Hey Family! How’s it going! So today I just finished my second change here in Iquitos and we’ll find out who stays and who goes (I’m 99% fingers crossed sure that I’ll still be here). On Saturday the municipality had a massive wedding and the family of our investigators Luz and Jaime went and signed some papers to get hitched before their baptism this week. We're really happy about the change we've seen in Jaime, when we first got here he didn't want to get married and much less baptized, but he prays so sincerely now, tells us that he knows the gospel is true and is making the arrangements to set that example for his family and be married and baptized. We're happy for them.
This week was truly a week of serious reflection. Our leaders talked to the zone about obedience (everyone's favorite topic as missionaries!) but it really got me thinking and reflecting. That honestly I'm not doing my work like I should be or like I could be. When we came here to be missionaries we left behind our families, friends, studies, dating life, hobbies and all that. For 18 months to 2 years that's all behind us now. But what I really realized is that that literally isn't me anymore. I'm not Lauren, I'm Sister Benyo, a missionary and a representative of Jesus Christ. Never again in this time will my thoughts be directed towards my personal needs, desires, and passions but for this short time in my life I am serving the Lord and his Children. I have forbidden myself to come home the same person, I will never be the same so now while I'm here, our 100% must be focused on the Lord and His work. What a blessing to have this experience, but at times I feel like I am impeding myself from undergoing that transformation. I think about what I'm gonna eat next, time till the next P-day, how long I've got till I go home one day, I don't fill in the area folder at night and we leave the house 10 minutes late. It's all these things that add up, and I feel myself being a little bit too Lauren than I should be. But she is so gone and not welcome here. Here in Iquitos is a sacred place for me and never will I let these selfish distractions from who I once was keep me from being who the Lord wants me to be. On the eternal perspective a mission is SO short. This isn't 1.5 to 2 years, it's 1.5 to 2 seconds. We're throwing it all behind us now. That all is over now, 100% focus on working, on helping others and on having the spirit at all times. Without work and 100% obedience and self-discipline we are nothing. And frankly there's just no time for me to be Lauren. I'm so grateful for the strengthening power of Jesus Christ that helps us to be strengthened in our weaknesses. I love the Book of Mormon in Ether12:26 where it says "And if men come unto me I wil l show unto them their weaknes s. I give unto men weakness th at
they may be humble; and my gra ce is sufficient for all men t hat humble themselvesbefore me ;
for if they humble themselves before me, and have faith in m e, then will I make weak things
become strong unto them."
But now is the time to repent and be perfected, to be a little bit better, a little bit more focused and selfless and hardworking than I was the day before. To contact a little more, to talk to more people, to find more people waiting to hear the gospel, to pray and fast more. Because honestly this time is so so short. And let me tell you I'm gonna remember it as the best 1.5 seconds of my life.
Love you all,
Hermana Benyo
Photos:
1. Luz and Jaime signing the papeles!
2. Zone 9 de Octubre...Take 1....
3. Zone 9 de Octubre!!!!!
4. A monkey in it's natural habitat in the Peruvian Amazon rainforest....no just kidding it's the zone leader's pet monkey posed on a tree (note the leash)
========
## Exercise description
List the five things in the missionary's letter that the writer sums up with "It's all these things that add up".

## Data under study
========
At the DFT (PBE) level, orthorhombic Fe4Co3Ni (Cmmm) shows a cell volume per atom of 11.5 Å3/atom. At the DFT (PBE) level, tetragonal Hf4Ni4Si7 (I4/mmm) shows a cell volume per atom of 14.1 Å3/atom. According to SCAN, sudburyite (palladium monoantimonide) (P6_3/mmc) (4 GPa) has a cell volume per atom of 19.7 Å3/atom. In the lab, PdSb (P63/mmc) at ambient pressure shows a volume of 20.10 Å³/atom (diffraction). At the DFT (PBEsol) level, tetragonal LiCu4PAs2 (P4/mmm) shows a cell volume per atom of 18.9 Å3/atom. According to PW91, tetragonal SrSc2PbO6 (P4/mmm) (9 GPa) has a cell volume per atom of 13.3 Å3/atom. At the DFT (PBEsol) level, trigonal GaVC2 (P3m1) (uniaxial strain ∥ [0001]: +3%) shows a cell volume per atom of 11.7 Å3/atom. At the DFT (PBEsol) level, tetragonal Nb2Cr2CN (P4mm) (uniaxial strain ∥ [100]: +3%) shows a cell volume per atom of 11.2 Å3/atom. According to DFT (PBE), trigonal Ti3W3Al2C4 (P-3m1) (-2.25% biaxial strain parallel to (10-10)) has a cell volume per atom of 12.0 Å3/atom. At the DFT (r2SCAN) level, monoclinic Bi2RuFeO6 (C2/m) (4.5 GPa) shows a cell volume per atom of 12.3 Å3/atom. According to PET-OMat-S (machine-learned potential), monoclinic La4Y2O9 (C2/m) (-1.5% biaxial strain parallel to (001)) has a cell volume per atom of 15.3 Å3/atom. At the DFT (PBE) level, tetragonal MoH (P4_2/mmc) shows a cell volume per atom of 9.5 Å3/atom. At the DFT (PBE) level, rhombohedral ordered GaP0.6As0.4 (R3m) (-1.5% biaxial strain parallel to (0001)) shows a cell volume per atom of 21.4 Å3/atom. According to DFT (LDA), rhombohedral GaBP2 (R3m) has a cell volume per atom of 15.4 Å3/atom. At the SevenNet-l3i5 (machine-learned potential) level, KBiF6 (P42/mcm) shows a cell volume per atom of 18.8 Å3/atom. Experiment gives KBiF6 (P-4c2) a volume of 17.33 Å³/atom (diffraction). At the rigid-ion Morse (force field) level, tetragonal Sr2SnZrO6 (P4/mmm) shows a cell volume per atom of 13.9 Å3/atom. At the PBE+D3(BJ) level, monoclinic ordered WSe1.25Te0.75 (Cm) shows a cell volume per atom of 21.6 Å3/atom.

crystal & symmetry & system & functional & remark & result & experiment \\
\hline
InGaP$_2$ & P$\bar{4}$m2, #115 & on the lattice of InGaAs2 & SevenNet-l3i5 (machine-learned potential) & without LO-TO splitting & highest zone-center phonon 308 cm-1 & unstrained InGaP2 (alloy, F-43m): highest zone-centre phonon 372 cm⁻¹ (infrared transmission) \\
MnCo$_2$ & P$\bar{3}$m1, #164 & at 7.5 GPa & PW91 & - & density of states within about 0.2 eV of the Fermi level 1.431 states/eV per atom; mean Fermi velocity 3.058 10⁵ m/s & - \\
HfSn3Se8 & Pm-3m & at 2 GPa & PBEsol & - & lattice constant a 6.617 Å; density 6.687 g/cm³; mean distance to the nearest neighbour 2.776 Å; shortest distance from Hf to its first shell of neighbours 2.730 Å; longest distance from Hf to its first shell of neighbours 2.730 Å; change in volume -3.087 % & - \\
K$_2$Na$_2$PBr & P4mm, #99 & - & MS2 & doubtful & hole mass (harmonic mean over directions) 0.540 m_e & - \\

DFT results

compound & case & theory & remark & Ni 2p3/2 binding energy (referenced to the Fermi level, calibrated to one measured line) [eV] \\
\hline
bare NiSi(010), in the setting Pnma, whose b is the shortest axis & surface Ni atom (bonded to 6 Si, and to Si of the adsorbate; 1.3 Å below the adsorbate-free surface's top heavy atom) beside reacted SiH2 (split into SiH (on Ni and Si) and H (on Ni)), coverage 0.89 per nm² & RPBE ΔSCF on r2SCAN+rVV10 geometries & its lab check passed, but had no case like this; the thin slab distorts; the surface is metastable, as it has a lower form; its calibration, in a metal, may not carry over; other products may be lower & 853.36 \\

Computed values

| crystal | symmetry | case | observed | theory | remark | result |
|---|---|---|---|---|---|---|
| V3Ru | Fm-3m | (110) surface, 10.4 Å film | - | LDA | doubtful: it includes the strain energy of another functional's geometry | specific surface energy 3.23 J m⁻² |
| monoclinic Tl2RuCl2Br4 | C2/m, no. 12 | (001)-oriented surface, thickness t = 11.7 Å | - | r²SCAN | - | IP 5.91 eV |
| monoclinic In2F3 | C2/m, no. 12 | - | - | GGA-PBEsol | - | V/N 18.0 Å³ per atom |
| monoclinic ZrIn7S8 | Cm, no. 8 | dopants close together | - | GGA-PBEsol | - | unit-cell edge length a 7.824 angstrom; b 15.57 angstrom; c lattice constant 11.93 angstrom; closest separation of the Zr atom pair 4.117 angstrom |
| monoclinic Li2ScSbS4 | P2/m, no. 10 | - | - | MACE-MPA-0+D3(BJ) (machine-learned potential) | - | V/N 18.4 Å³ per atom |
| orthorhombic LaNiAuSn2 | Cmme, no. 67 | Bi on the Sn site (5-fold site), 1 of 12 replaced | - | r²SCAN | - | density of states N(E) averaged over approximately EF ± 0.4 eV 0.393 states/eV per atom |
| Co2Ag2Cu | C2/m | - | - | GGA-PBEsol | without LO-TO splitting | ω_max(Γ) 243 1/cm |
| hexagonal Hf5Si3 | P6_3/mcm, no. 193 | - | - | GGA-PBEsol | - | density of states N(E) averaged over approximately EF ± 0.4 eV 0.477 states/eV per atom |
| RhCu5 | R32 | (10-10) surface, 6.4 Å film | - | HSE12 | doubtful: it includes the strain energy of another functional's geometry | specific surface energy 1.66 J m⁻² |
| rhombohedral Mg4Ag3Sn | R-3m, no. 166 | - | - | MACE-MPA-0 (machine-learned potential) | - | formation energy -0.21 eV/atom |
| tetragonal ordered In0.25Ga0.25Al0.5N | P-42c, no. 112 | P on the N site, 1 of 16 replaced | - | r²SCAN | - | calculated largest Eg near the Fermi energy 1.328 eV; calculated gap between the highest occupied and lowest unoccupied levels 1.328 eV |
| monoclinic HfMoPt4Si6 | Pm, no. 6 | neutral Pt vacancy (site 1 of 4), 24-atom supercell, referenced to the pure elements | - | GGA-PBEsol | - | ΔEf 3.01 eV |
| monoclinic Si6C5Ge | Pm, no. 6 | N on the C site (site 3 of 5), 1 of 10 replaced | - | r2SCAN+SOC | - | density of states N(E) averaged over approximately EF ± 0.4 eV 0.113 states/eV per atom |
| monoclinic CoNi4Si10 | C2/m, no. 12 | Sb on the Si site (site 1 of 5), 1 of 30 replaced | - | LDA | doubtful: it includes the strain energy of another functional's geometry | ΔE_sub 2.17 eV |
| Pd4Ag5 | I4/mmm | - | - | r²SCAN | - | formation energy -0.07 eV/atom |
| monoclinic InGa2Te2Se | Cm, no. 8 | - | - | optB88-vdW | - | electron band mass 0.20 m0 |
| tetragonal ordered PbSe0.5Te0.5 | I4_1/amd, no. 141 | (100)-oriented surface, thickness t = 9.4 Å | - | PET-OMat-S (machine-learned potential) | - | specific surface energy 0.18 J m⁻² |
| tetragonal BaMnFeAs2 | I-4m2, no. 119 | neutral Fe vacancy, 25-atom supercell, referenced to the pure elements | - | r²SCAN | doubtful | ΔEf 0.11 eV |
| tetragonal NiCu3 | I4/mmm, no. 139 | - | Cu0.75Ni0.25 (alloy, Fm-3m): band gap = 0 eV (metallic, no gap) | HSE | - | calculated Eg 0.00 eV |
| K2NiF4-type Ca2SiO4 | I4/mmm | Ir substituting for Ca, 1 in 10 | - | r²SCAN | - | net spin magnetisation per cell 1 μB; maximum spin magnetic moment on a single atom 0.824 μB |
| monoclinic Nb3V2N5 | Cm, no. 8 | - | - | GGA-PBEsol | - | formation energy -1.31 eV/atom |
| tetragonal Cs2IrClBr5 | I4mm, no. 107 | (100)-oriented surface, thickness t = 11.0 Å | - | LDA | - | magnetization M 0.11 μB per atom |
| trigonal RbSnInCl6 | P312, no. 149 | (11-20)-oriented surface, thickness t = 7.0 Å | - | optB88-vdW | - | calculated minimum direct band gap 3.440 eV |
| triclinic In12C2P3N | P1, no. 1 | - | - | r²SCAN | - | V/N 20.6 Å³ per atom |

compound & space group & method & remark & result \\
\hline
cubic perovskite BaRuO3 & Pm-3m & SevenNet-0 (machine-learned potential) & - & shear modulus (Hill average) 53.20 GPa; Young's modulus (Hill average) 141.6 GPa; elastic constant C11 186.8 GPa; elastic constant C12 115.2 GPa; elastic constant C44 69.44 GPa; Poisson's ratio (Hill average) 0.330 \\
Ta2NbC3 & C2/m & SevenNet-l3i5 (machine-learned potential) & - & shear modulus (Hill average) 159.2 GPa; Young's modulus (Hill average) 408.7 GPa \\
RuVO4 & Cmmm & SevenNet-0 (machine-learned potential) & doubtful: it relaxed to a cell whose proportions differ from the given one's by over 8% & shear modulus (Hill average) 66.58 GPa; Young's modulus (Hill average) 182.1 GPa; Poisson's ratio (Hill average) 0.367; longitudinal speed of sound in a polycrystal 7.490 km/s; transverse speed of sound in a polycrystal 3.432 km/s; elastic Debye temperature 524.6 K \\
ordered Ga0.8Al0.2Sb & I-4 & PET-OMat-S (machine-learned potential) & - & shear modulus (Hill average) 30.06 GPa; Young's modulus (Hill average) 74.25 GPa; elastic constant C11 80.96 GPa; elastic constant C12 26.47 GPa; elastic constant C13 32.56 GPa; elastic constant C33 75.09 GPa \\
HfNbCN & P3m1 & PET-OMat-S (machine-learned potential) & - & shear modulus (Hill average) 134.0 GPa; Young's modulus (Hill average) 341.3 GPa; elastic constant C11 471.1 GPa; elastic constant C12 147.0 GPa; elastic constant C13 129.0 GPa; elastic constant C33 508.6 GPa \\
CoPtGeSi & Pmm2 & PET-OMat-S (machine-learned potential) & - & shear modulus (Hill average) 55.35 GPa; Young's modulus (Hill average) 150.1 GPa; Poisson's ratio (Hill average) 0.356; longitudinal speed of sound in a polycrystal 4.831 km/s; transverse speed of sound in a polycrystal 2.285 km/s; elastic Debye temperature 318.4 K \\
half-Heusler LiMgBi & F-43m & DFT (PBEsol) & - & shear modulus (Hill average) 22.68 GPa; Young's modulus (Hill average) 55.72 GPa; elastic constant C11 58.78 GPa; elastic constant C12 21.94 GPa; elastic constant C44 26.06 GPa \\
InGaAlSb3 & Cc & PET-OMat-S (machine-learned potential) & - & shear modulus (Hill average) 23.75 GPa; Young's modulus (Hill average) 60.24 GPa; highest zone-centre vibration of the computed cell 292.3 cm⁻¹; energy relative to the Cm order with 71% unlike pairs -0.943 meV/atom; Poisson's ratio (Hill average) 0.268; Vickers hardness (empirical estimate) 3.586 GPa \\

Computed values

1. Ga vacancy with extra H near the interface of a-HfO$_2$ deposited on a-InGa$_3$Zn$_2$O$_8$, in the amorphous InGa$_3$Zn$_2$O$_8$, 3.0 Å away from interface 1: r2SCAN meta-GGA (remark: one site in one model; one charge is only metastable; the glass itself may hold the carrier; the passivant doesn't stay bonded at the defect; the defect moves or rebonds away from this site; includes a wider rearrangement of the stack; its depth differs with its charge; the same calculation in HSE06 missed its lab check) (+3/+1) charge transition level above the VBM of amorphous InGa$_3$Zn$_2$O$_8$ -0.02 eV, (+2/+1) charge transition level above the VBM of amorphous InGa$_3$Zn$_2$O$_8$ -0.54 eV
2. V_O with 2 added H near the a-Al$_2$O$_3$/a-InGa$_3$Zn$_2$O$_8$ interface, in the amorphous Al$_2$O$_3$, 5.2 Å away from interface 1: TASK (remark: one site in one model; one charge is only metastable; the same calculation in HSE06 missed its lab check) (+2/+1) charge transition level above the VBM of amorphous InGa$_3$Zn$_2$O$_8$ 4.97 eV, (+2/0) charge transition level above the VBM of amorphous InGa$_3$Zn$_2$O$_8$ 2.97 eV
========
## Output for this exercise
- Thinking about what she's going to eat next
- Thinking about the time till the next P-day
- Thinking about how long she's got till she goes home one day
- Not filling in the area folder at night
- Leaving the house 10 minutes late